TASK PROMPT:
According to the court decision on Eugene Upshall's application for judicial review, on what date did the Minister approve Ms. Hickey's application for a division of pension credits?

TEXT BLOCK:
Content starts
Date: 20080626
Docket: T-1643-07
Citation: 2008
FC 813
Ottawa, Ontario, June 26, 2008
PRESENT: The Honourable Madam Justice Mactavish
BETWEEN:
EUGENE
UPSHALL
Applicant
and
ATTORNEY GENERAL OF CANADA
Respondent
REASONS FOR ORDER AND ORDER
[1]
Eugene Upshall seeks judicial review of the decision of a member of the
Pension Appeal Board refusing him leave to appeal a decision of the Review
Tribunal. For the reasons that follow, the application for judicial review
will be dismissed.
Background
[2]
Mr. Upshall was married to Sarah Hickey. The couple had five children,
and during the marriage, Ms. Hickey stayed at home raising the children while
Mr. Upshall worked outside of the home. After 20 years of marriage, the couple
separated in 1996, and divorced in 1999.
[3]
On December 8, 1998, Mr. Upshall applied for a division of pension
credits. Mr. Upshall was advised that additional documentation would be
required in order to process his request. This documentation was never
provided, and Mr. Upshall’s application evidently did not proceed.
[4]
In March of 2004, Ms. Hickey herself applied for a division of pension
credits. Mr. Upshall was notified that a division of pension credits was being
sought. The Minister’s letter to Mr. Upshall erroneously noted the dates of
the period of cohabitation as being from June of 1976 to September of 1976,
as opposed to September of 1996.
[5]
On April 14, 2004, Ms. Hickey wrote to the Minister asking that her
application for a division of pension credits be withdrawn. By letter dated May
7, 2004, the Minister refused Ms. Hickey’s request to withdraw her application,
stating that in accordance with the provisions of the Canada Pension Plan,
an application for a division of pension credits in relation to a divorce
occurring after January 1, 1987 could not be withdrawn.
[6]
In the meantime, on May 3, 2004, the Minister approved Ms. Hickey’s
application for a division of pension credits. The period of division was from
January of 1976 to December of 1995, as provided for in the Plan.
[7]
In a letter dated May 7, 2004, the Minister apologized to Mr. Upshall
for the error in recording the dates of cohabitation in the earlier
correspondence, confirming that the correct period of cohabitation was June of
1976 to September of 1996. Mr. Upshall was also asked to notify the Minister
within 30 days in the event that he did not agree that this was in fact the
period during which he cohabited with Ms. Hickey, failing which, the division
of pension credits would proceed based upon the corrected dates.
Content ends
RECORDS PROVIDED:
Content starts
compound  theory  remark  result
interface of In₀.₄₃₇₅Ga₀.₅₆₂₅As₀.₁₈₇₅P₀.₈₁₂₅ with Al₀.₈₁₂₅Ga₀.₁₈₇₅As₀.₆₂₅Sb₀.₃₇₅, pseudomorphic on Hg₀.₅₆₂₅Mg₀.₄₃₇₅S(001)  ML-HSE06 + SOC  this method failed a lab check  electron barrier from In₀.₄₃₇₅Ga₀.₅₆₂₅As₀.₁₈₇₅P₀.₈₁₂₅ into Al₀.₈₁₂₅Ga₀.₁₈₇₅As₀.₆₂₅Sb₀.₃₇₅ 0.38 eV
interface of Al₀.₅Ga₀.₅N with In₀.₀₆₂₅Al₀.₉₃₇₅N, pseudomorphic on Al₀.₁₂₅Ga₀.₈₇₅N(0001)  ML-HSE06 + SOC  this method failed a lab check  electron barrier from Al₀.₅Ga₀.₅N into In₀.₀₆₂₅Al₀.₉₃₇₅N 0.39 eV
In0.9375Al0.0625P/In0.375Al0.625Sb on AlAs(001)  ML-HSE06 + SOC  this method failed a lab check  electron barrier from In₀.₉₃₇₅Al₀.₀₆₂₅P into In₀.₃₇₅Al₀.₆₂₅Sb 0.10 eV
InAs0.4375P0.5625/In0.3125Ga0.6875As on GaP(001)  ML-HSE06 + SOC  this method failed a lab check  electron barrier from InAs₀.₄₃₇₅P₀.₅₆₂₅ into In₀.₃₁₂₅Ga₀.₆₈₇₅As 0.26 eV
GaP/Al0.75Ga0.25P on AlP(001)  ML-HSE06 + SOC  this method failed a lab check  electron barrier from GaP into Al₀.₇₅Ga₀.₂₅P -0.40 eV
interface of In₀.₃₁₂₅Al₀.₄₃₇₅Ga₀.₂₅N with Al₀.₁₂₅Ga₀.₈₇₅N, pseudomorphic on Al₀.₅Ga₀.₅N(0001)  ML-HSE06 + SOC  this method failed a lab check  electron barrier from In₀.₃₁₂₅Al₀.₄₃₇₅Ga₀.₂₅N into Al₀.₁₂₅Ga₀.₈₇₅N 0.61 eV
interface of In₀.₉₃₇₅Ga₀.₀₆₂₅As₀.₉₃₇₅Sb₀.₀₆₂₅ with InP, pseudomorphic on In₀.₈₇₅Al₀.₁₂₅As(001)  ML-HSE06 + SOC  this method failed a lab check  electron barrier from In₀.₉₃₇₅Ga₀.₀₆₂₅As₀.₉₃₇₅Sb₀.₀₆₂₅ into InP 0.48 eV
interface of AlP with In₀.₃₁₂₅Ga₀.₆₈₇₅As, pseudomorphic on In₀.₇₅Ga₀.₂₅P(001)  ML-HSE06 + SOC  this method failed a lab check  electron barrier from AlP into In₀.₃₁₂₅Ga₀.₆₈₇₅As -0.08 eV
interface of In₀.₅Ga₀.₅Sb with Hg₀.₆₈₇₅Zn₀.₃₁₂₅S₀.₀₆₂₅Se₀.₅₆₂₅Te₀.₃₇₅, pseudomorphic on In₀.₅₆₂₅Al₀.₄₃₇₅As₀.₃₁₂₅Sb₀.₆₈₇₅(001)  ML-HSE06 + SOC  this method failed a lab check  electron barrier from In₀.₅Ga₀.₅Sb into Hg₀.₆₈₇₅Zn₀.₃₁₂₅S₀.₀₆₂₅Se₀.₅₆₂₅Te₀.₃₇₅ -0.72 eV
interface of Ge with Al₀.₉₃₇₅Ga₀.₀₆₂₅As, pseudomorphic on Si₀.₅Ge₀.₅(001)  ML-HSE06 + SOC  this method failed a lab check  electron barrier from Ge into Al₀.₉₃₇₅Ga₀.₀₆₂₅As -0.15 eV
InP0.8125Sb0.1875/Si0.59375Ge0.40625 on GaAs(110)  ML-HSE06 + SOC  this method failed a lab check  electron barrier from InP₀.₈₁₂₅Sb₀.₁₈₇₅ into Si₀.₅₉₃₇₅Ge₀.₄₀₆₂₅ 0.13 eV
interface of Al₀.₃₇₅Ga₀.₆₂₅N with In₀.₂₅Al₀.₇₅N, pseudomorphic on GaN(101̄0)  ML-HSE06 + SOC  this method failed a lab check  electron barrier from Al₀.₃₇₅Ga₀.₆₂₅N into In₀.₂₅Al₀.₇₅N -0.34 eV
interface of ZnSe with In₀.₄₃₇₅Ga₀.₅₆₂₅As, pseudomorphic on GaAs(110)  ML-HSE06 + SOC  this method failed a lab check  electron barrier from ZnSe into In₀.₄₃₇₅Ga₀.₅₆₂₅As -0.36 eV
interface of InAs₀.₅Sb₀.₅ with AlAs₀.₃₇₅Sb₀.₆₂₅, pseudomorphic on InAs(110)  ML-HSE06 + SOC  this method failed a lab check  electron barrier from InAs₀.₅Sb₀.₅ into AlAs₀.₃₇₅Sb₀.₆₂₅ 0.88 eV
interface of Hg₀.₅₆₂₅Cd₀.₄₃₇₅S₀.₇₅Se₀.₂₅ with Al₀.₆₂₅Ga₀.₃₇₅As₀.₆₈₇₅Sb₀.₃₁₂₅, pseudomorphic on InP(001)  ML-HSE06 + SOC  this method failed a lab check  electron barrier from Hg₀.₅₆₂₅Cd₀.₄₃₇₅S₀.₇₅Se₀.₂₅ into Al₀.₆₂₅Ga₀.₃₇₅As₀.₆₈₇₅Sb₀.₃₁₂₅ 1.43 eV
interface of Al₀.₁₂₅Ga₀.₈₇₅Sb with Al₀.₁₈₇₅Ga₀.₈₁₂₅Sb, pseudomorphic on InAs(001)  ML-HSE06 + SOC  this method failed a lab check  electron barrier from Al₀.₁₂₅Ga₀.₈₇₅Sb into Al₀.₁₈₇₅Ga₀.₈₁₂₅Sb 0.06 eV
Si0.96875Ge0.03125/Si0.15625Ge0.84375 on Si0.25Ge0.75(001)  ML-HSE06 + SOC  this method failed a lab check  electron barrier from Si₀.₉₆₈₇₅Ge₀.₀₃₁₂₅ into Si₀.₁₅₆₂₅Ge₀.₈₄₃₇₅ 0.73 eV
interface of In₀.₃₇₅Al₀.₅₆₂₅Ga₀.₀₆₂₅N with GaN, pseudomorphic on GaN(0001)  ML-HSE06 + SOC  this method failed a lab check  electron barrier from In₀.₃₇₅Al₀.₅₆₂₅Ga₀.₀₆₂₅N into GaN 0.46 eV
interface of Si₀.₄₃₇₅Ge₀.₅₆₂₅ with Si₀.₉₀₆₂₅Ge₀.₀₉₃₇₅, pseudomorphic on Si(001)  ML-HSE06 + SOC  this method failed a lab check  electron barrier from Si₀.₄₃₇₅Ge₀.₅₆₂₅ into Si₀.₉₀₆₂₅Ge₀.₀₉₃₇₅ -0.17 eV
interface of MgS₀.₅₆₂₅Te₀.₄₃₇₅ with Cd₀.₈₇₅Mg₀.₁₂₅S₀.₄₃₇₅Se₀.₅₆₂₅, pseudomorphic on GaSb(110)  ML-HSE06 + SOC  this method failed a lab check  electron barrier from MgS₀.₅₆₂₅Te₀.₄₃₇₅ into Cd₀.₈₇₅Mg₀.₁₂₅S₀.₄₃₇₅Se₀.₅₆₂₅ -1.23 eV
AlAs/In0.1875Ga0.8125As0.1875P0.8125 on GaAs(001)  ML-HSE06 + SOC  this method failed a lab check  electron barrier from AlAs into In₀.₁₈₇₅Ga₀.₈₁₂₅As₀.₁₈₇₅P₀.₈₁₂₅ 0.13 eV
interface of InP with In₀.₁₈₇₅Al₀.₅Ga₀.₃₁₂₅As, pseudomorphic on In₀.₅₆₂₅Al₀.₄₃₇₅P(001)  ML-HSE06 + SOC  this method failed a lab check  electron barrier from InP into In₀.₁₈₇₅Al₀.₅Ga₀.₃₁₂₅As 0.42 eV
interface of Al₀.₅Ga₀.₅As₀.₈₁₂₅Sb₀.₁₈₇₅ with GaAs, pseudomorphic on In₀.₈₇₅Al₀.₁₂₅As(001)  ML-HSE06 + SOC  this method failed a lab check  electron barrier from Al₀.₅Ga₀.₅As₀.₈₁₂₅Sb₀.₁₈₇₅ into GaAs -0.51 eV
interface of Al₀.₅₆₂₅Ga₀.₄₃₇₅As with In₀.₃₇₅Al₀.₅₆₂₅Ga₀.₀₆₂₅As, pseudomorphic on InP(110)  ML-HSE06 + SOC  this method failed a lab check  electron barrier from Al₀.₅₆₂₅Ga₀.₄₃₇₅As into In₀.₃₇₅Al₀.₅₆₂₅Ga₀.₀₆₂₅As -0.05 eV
Content ends
Content starts
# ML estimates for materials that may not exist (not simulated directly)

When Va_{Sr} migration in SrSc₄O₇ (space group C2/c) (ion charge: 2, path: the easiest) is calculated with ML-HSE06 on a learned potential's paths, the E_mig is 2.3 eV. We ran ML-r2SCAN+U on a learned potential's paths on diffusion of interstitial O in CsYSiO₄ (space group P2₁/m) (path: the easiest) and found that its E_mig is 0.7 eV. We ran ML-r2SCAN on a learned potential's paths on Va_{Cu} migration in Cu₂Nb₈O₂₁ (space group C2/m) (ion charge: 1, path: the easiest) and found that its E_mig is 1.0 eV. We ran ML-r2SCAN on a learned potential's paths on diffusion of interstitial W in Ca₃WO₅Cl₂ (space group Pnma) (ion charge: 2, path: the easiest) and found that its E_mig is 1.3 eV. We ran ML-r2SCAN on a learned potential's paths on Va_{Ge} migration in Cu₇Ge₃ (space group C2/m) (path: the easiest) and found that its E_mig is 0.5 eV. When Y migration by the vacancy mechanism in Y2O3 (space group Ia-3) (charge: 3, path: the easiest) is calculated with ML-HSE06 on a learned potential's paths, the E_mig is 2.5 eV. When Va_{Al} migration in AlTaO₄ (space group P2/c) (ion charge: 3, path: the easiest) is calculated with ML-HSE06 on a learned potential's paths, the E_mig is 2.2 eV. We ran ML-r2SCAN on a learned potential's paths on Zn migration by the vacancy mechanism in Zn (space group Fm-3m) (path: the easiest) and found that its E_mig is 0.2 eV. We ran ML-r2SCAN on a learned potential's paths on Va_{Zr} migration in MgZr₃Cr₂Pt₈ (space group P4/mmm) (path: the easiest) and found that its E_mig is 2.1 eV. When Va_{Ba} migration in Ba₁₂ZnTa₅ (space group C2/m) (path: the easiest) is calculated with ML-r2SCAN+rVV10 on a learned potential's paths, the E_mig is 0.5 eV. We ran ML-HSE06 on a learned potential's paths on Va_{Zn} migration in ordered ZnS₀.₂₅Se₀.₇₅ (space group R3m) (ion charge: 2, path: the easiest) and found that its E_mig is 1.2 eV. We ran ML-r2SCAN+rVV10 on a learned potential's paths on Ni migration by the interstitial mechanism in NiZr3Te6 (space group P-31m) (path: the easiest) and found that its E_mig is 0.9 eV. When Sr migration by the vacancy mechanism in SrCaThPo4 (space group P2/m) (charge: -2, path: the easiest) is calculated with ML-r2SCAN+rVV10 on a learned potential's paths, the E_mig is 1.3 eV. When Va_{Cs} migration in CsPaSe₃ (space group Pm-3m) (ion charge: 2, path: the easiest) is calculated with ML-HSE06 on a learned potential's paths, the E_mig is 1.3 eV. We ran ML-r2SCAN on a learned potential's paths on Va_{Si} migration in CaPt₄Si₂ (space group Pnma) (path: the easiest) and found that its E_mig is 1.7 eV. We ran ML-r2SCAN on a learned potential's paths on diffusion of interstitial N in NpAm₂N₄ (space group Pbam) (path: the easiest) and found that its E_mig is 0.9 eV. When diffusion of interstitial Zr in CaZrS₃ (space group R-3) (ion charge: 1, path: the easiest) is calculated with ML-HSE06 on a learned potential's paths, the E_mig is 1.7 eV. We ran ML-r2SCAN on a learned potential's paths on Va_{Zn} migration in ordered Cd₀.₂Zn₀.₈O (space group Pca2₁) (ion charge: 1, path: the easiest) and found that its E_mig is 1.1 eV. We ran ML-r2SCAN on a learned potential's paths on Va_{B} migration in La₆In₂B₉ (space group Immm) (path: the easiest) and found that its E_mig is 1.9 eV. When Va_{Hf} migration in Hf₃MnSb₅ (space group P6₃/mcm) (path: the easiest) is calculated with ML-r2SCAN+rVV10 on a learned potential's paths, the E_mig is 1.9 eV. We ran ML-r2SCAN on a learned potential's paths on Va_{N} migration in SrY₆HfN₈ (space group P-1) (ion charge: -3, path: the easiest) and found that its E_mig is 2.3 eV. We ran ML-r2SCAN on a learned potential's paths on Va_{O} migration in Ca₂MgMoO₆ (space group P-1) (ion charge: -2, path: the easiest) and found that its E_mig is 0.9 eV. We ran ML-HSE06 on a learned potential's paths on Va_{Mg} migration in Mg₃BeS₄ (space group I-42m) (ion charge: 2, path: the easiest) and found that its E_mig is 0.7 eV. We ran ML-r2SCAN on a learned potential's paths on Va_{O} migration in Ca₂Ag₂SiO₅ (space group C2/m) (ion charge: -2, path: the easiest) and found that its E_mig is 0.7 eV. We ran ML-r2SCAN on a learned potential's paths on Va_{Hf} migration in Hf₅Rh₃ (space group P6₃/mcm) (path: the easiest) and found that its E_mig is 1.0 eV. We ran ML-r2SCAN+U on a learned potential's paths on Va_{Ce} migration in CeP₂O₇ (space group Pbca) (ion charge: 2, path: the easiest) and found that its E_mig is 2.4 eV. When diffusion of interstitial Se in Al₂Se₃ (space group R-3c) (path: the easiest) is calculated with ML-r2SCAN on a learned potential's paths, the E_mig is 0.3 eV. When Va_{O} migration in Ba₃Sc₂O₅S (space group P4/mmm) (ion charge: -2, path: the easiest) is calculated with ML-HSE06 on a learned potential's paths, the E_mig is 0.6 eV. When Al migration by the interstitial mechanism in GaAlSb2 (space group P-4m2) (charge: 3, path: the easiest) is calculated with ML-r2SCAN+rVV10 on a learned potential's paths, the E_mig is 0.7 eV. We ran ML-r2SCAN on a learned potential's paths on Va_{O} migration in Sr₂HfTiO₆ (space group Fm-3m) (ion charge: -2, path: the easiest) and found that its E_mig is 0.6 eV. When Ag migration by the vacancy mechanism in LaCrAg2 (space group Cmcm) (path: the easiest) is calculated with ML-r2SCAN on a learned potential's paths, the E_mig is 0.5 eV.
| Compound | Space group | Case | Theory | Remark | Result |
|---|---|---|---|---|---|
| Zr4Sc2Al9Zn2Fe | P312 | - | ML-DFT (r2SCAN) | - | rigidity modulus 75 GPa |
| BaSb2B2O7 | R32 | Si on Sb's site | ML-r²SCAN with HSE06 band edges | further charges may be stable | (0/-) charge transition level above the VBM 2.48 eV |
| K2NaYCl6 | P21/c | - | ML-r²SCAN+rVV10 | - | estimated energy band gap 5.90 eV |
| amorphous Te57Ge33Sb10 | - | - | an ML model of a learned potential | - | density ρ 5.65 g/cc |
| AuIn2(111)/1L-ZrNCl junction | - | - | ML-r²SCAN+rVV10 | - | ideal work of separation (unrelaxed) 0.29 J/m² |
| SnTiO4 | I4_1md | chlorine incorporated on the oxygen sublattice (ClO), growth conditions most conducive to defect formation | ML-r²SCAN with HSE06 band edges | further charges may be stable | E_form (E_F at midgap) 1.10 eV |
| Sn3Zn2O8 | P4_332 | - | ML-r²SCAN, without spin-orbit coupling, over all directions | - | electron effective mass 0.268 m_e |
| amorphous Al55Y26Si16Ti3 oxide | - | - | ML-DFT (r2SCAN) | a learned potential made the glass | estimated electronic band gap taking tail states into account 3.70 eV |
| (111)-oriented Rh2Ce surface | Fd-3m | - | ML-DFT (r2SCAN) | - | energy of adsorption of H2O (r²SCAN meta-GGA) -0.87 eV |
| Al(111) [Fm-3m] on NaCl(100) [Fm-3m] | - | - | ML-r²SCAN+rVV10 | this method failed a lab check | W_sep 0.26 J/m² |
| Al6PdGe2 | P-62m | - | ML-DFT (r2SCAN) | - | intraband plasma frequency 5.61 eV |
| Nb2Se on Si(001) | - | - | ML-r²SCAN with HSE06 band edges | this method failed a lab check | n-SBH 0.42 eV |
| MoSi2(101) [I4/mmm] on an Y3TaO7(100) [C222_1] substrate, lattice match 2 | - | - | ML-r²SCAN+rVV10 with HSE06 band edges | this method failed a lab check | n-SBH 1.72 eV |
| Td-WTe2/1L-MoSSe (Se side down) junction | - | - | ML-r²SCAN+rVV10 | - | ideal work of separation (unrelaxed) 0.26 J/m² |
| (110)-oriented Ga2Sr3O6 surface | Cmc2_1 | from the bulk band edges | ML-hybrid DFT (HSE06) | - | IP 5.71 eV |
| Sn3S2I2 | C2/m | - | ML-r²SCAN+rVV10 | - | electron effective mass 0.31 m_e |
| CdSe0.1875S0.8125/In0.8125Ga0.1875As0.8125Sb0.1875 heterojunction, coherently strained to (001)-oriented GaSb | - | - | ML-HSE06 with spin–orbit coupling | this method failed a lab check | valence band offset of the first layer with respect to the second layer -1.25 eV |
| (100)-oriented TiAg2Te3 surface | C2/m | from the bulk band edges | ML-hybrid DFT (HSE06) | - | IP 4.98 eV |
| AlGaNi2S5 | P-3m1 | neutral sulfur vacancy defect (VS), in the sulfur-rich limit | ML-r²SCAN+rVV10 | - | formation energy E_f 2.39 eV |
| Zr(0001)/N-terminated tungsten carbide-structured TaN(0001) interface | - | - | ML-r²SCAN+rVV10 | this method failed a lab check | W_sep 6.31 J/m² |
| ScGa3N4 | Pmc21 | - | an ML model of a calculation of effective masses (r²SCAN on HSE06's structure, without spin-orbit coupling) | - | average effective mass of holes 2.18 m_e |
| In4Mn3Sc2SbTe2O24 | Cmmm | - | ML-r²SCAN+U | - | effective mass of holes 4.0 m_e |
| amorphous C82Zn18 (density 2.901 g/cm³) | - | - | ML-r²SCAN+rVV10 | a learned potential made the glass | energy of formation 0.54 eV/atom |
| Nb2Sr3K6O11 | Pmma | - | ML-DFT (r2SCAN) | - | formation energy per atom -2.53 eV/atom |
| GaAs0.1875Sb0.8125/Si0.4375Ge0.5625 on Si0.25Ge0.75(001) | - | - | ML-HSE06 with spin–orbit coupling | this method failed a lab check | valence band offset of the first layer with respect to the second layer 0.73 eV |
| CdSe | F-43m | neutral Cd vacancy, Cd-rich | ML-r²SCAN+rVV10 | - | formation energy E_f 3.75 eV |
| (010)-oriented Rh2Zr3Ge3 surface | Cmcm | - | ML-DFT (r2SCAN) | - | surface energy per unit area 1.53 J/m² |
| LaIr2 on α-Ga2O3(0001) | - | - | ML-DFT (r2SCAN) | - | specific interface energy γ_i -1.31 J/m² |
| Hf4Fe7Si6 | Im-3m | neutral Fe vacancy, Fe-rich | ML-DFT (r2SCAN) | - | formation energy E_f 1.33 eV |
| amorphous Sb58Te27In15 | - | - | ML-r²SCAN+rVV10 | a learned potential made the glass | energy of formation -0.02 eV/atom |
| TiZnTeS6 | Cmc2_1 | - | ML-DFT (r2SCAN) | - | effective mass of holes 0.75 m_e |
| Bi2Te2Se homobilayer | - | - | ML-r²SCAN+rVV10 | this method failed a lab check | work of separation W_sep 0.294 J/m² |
Content ends
Content starts
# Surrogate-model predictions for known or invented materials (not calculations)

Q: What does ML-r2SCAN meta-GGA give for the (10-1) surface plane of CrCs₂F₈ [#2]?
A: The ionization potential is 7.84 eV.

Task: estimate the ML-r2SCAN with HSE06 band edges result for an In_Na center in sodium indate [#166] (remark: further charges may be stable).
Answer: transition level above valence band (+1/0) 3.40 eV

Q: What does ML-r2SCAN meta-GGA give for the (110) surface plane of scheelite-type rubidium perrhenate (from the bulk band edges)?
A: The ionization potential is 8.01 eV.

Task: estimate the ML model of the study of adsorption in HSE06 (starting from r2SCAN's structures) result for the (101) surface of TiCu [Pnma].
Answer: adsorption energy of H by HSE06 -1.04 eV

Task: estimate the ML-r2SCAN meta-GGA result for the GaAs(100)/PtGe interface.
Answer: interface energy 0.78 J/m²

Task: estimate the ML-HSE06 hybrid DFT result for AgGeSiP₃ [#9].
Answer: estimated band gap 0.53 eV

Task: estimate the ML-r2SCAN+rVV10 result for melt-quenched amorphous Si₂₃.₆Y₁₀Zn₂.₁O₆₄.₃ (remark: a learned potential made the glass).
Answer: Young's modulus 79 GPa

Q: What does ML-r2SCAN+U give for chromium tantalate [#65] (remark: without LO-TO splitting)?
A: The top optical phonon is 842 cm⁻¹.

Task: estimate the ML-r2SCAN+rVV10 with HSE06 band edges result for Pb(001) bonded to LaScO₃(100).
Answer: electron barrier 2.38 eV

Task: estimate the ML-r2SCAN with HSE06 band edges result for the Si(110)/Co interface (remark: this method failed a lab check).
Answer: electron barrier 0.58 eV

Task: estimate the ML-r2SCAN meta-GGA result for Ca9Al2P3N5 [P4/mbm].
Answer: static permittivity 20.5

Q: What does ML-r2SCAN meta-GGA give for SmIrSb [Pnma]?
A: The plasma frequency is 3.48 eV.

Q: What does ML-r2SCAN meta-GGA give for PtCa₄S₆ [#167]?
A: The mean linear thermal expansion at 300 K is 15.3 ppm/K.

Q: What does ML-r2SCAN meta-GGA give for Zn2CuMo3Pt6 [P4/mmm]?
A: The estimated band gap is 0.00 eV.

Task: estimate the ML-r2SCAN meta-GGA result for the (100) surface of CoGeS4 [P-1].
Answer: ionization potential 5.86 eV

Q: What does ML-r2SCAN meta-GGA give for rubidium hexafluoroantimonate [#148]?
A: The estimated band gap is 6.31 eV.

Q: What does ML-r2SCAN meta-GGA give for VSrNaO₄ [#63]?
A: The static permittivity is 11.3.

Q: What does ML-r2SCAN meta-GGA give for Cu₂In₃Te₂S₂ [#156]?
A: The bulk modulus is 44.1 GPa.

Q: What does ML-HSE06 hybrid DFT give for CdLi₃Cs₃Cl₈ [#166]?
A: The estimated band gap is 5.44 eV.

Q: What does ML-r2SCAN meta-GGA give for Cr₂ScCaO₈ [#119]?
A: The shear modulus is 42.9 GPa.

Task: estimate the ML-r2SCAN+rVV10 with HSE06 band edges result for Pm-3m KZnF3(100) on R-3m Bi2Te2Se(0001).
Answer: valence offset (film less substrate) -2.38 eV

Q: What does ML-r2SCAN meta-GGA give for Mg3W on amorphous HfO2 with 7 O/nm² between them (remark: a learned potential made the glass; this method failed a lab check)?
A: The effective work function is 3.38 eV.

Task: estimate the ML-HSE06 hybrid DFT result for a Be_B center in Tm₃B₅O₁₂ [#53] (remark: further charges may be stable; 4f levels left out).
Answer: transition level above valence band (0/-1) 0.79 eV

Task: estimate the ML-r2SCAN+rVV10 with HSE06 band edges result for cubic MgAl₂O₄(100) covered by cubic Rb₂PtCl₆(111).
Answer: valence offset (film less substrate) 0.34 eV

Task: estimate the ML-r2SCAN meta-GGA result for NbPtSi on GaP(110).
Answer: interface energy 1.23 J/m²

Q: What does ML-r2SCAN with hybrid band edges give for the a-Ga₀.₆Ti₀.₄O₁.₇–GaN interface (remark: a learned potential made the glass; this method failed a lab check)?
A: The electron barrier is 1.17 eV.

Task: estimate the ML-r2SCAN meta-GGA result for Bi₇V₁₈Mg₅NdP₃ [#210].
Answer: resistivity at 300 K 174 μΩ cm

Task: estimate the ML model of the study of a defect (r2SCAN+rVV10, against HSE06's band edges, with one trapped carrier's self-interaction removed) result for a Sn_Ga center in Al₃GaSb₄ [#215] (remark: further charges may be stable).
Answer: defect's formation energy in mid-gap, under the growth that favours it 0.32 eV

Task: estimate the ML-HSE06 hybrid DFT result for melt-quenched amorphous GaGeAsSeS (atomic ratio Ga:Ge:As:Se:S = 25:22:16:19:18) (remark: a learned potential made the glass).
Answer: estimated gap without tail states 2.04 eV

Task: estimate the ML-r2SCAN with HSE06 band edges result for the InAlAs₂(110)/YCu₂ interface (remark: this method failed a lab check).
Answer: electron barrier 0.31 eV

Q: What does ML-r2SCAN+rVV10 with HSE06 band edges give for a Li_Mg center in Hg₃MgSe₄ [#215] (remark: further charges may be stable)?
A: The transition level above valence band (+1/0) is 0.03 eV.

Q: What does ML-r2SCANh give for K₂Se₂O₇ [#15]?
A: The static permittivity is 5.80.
Content ends
SOLUTION TO THIS EXERCISE:
May 3, 2004